I apologize for the buzzwordy, markety blog title. But I am confident that the war between cloud databases and relational databases is partially, perhaps primarily, a question of marketing, and a marketing concept is therefore relevant: Disruptive technology.
Disruptive technologies start at the low-end of the market, (like microcomputers, or TCP/IP) and work their way up, disrupting “enterprise” solutions like minicomputers and value-added networks. Just as microcomputers did not completely replace minis and mainframes, I don’t expect cloud databases to completely eradicate traditional databases, but I hope to show why they will grow tremendously in the next few years: to the point that it is very unclear exactly what will happen to traditional databases over the long term.
By a “cloud” database, I mean one with the following properties:
- provided as part of a hosting package by large web companies like Amazon, Google, Rackspace, Microsoft and even smaller ones like Joyent and Heroku.

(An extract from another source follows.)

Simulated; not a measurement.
{"formula": "LaAtCl2", "space_group": "P2_1/m", "property": "refractive index and optical absorption", "method": {"name": "r²SCAN+rVV10 by independent particles, moved to HSE06's gap, without excitons, local fields, phonons or spin–orbit coupling", "program": "dft", "known_error": "In our tests on 54 crystals with direct gaps over 1.2 eV, it missed the refractive index measured below the gap by 3% on average, while Abbe numbers were about a quarter too high, and absorption near the edge was often only half the measured."}, "notes": ["If p, d or f levels of At form a band edge, spin–orbit coupling mixes them, which can brighten a weak or forbidden transition, though not one that parity forbids. r²SCAN+rVV10 misplaces the f levels of La, so the transitions from or to them are unreliable.", "The onsets rest on HSE06's gap, which is too narrow in such halides, and leave out excitons, which lower a real edge and so take back part of that error. In our tests on five, that gap lay from 1.5 eV under the measured edge of absorption to 0.3 above it.", "The remaining notes are on the crystal's structure and ground state.", "Nearly all the compounds of At from which the hull is built are copies of like elements' compounds, so a missing competing phase is likelier than usual.", "Spin–orbit coupling, left out unless a result names it, is strong in At. In our r²SCAN tests it raised four astatides' formation energies by 0.2 eV per At atom, lowered KAtF₄'s by as much, and narrowed the astatides' gaps by up to 0.9 eV.", "The gap of a halide in r²SCAN+rVV10 is typically 25 to 35% too narrow, by our tests.", "With spin–orbit coupling a gap in r²SCAN+rVV10 is usually too narrow, so it needn't be nearer the real one than the gap without."], "caution": "Some of these results are doubtful; see the notes after them.", "values": {"refractive_index_at_long_wavelengths": 2.15, "electronic_permittivity": 4.6, "refractive_index_at_589_nm": 2.23, "refractive_index_at_589_nm_by_polarisation": {"at 3° from a": 2.16, "along b": 2.25, "nearly perpendicular to the ab plane": 2.27}, "birefringence_at_long_wavelengths": 0.088, "birefringence_at_589_nm": 0.108, "abbe_number": 19, "onset_of_direct_absorption_at_1_per_μm_eV": 3.7, "onset_above_band_gap_eV": 0.15, "onset_of_direct_absorption_at_10_per_μm_eV": 3.98, "direct_absorption_at_589_nm_per_μm": 0, "efficiency_of_an_ideal_solar_cell_0.5_μm_thick_by_direct_absorption_percent": 0.6}, "structure": {"cell": {"a": 7.256, "b": 4.503, "c": 8.035, "beta": 112.88}, "sites": [["La", "2e", 0.1772, 0.25, 0.3427], ["At", "2e", 0.74, 0.25, 0.9385], ["Cl", "2e", 0.0908, 0.25, 0.6724], ["Cl", "2e", 0.6094, 0.25, 0.4209]], "relaxed_in": "r²SCAN+rVV10", "starting_structure": "a guess, made by putting other elements into another crystal's structure, with its cell estimated from like compounds, by learned potentials and a fit to DFT's volumes"}, "ground_state": {"method": "r²SCAN+rVV10", "program": "dft", "energy_above_hull_meV_per_atom": 0, "magnetic_order": "none"}, "notes_on_the_results": {"notes": ["Every transition is moved up by 0.86 eV, which makes the least direct gap 3.56 eV, as in HSE06. That is also its band gap, to within 0.02 eV.", "The transition across r²SCAN+rVV10's least direct gap, at Γ, is forbidden or nearly so: its Kane energy 2|p|²/m is under 0.01 eV. The first transition at that point whose mean Kane energy is 1 eV or more lies 1.46 eV higher.", "The polarisations' onsets lie close together: their spread, from where one reaches 1 per μm to where all do, is 0.06 eV.", "Up to 11 eV, the mean ε₂, smoothed by 0.1 eV, has peaks of 1.7 at 4.1 eV, 7.3 at 6.2 eV and 5.8 at 8.9 eV.", "Spin–orbit coupling, which is left out, narrows the least direct gap by 0.75 eV, and may move the onsets by as much. A solar cell's efficiency could be far from this one."]}, "run_times": {"this_property": ["HSE06 single point with band energies (8 atoms, 50 k-points, bands at 7 k-points): 42 s on 16 vCPUs (Intel Xeon).", "r²SCAN+rVV10 single point with independent-particle optics, 2 runs (8 atoms, 72 k-points): 48 s (1 k-point for the optics, 43 empty bands) and 11 min (67 empty bands, k·p interpolation between the k-points) on 4 vCPUs (Intel Xeon).", "Together these used 60 vCPU-minutes."]}}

- designed so that they scale up automatically as traffic and content grows, rather than requiring new architectural and deployment decisions to be made as traffic grows. The hardware behind a cloud is finite, but consumers should only bump into limitations as they approach the limits of the cloud itself, rather than the limits of a particular box or cluster.
These product are still in their infancy, and I suspect that some of the vendors listed in point 1 do not actually achieve the linear scalability requirement. I haven’t tested them all myself.
I know the limitations of databases like App Engine and SimpleDB, which is why Ayogo has not jumped on that bandwagon (yet).
But imagine I was a decade younger and I was making a decision about what system to use for my world-beating new dorm-room headquartered startup.
On my left shoulder is a little relational database angel, on my right shoulder is a little cloud database devil.
SQL Angel: “Relational database theory is powerful, and SQL is VERY flexible.”
Cloud Devil: “Our query languages are simpler, and you just can use programming code to do anything tricky (like summation or joining).”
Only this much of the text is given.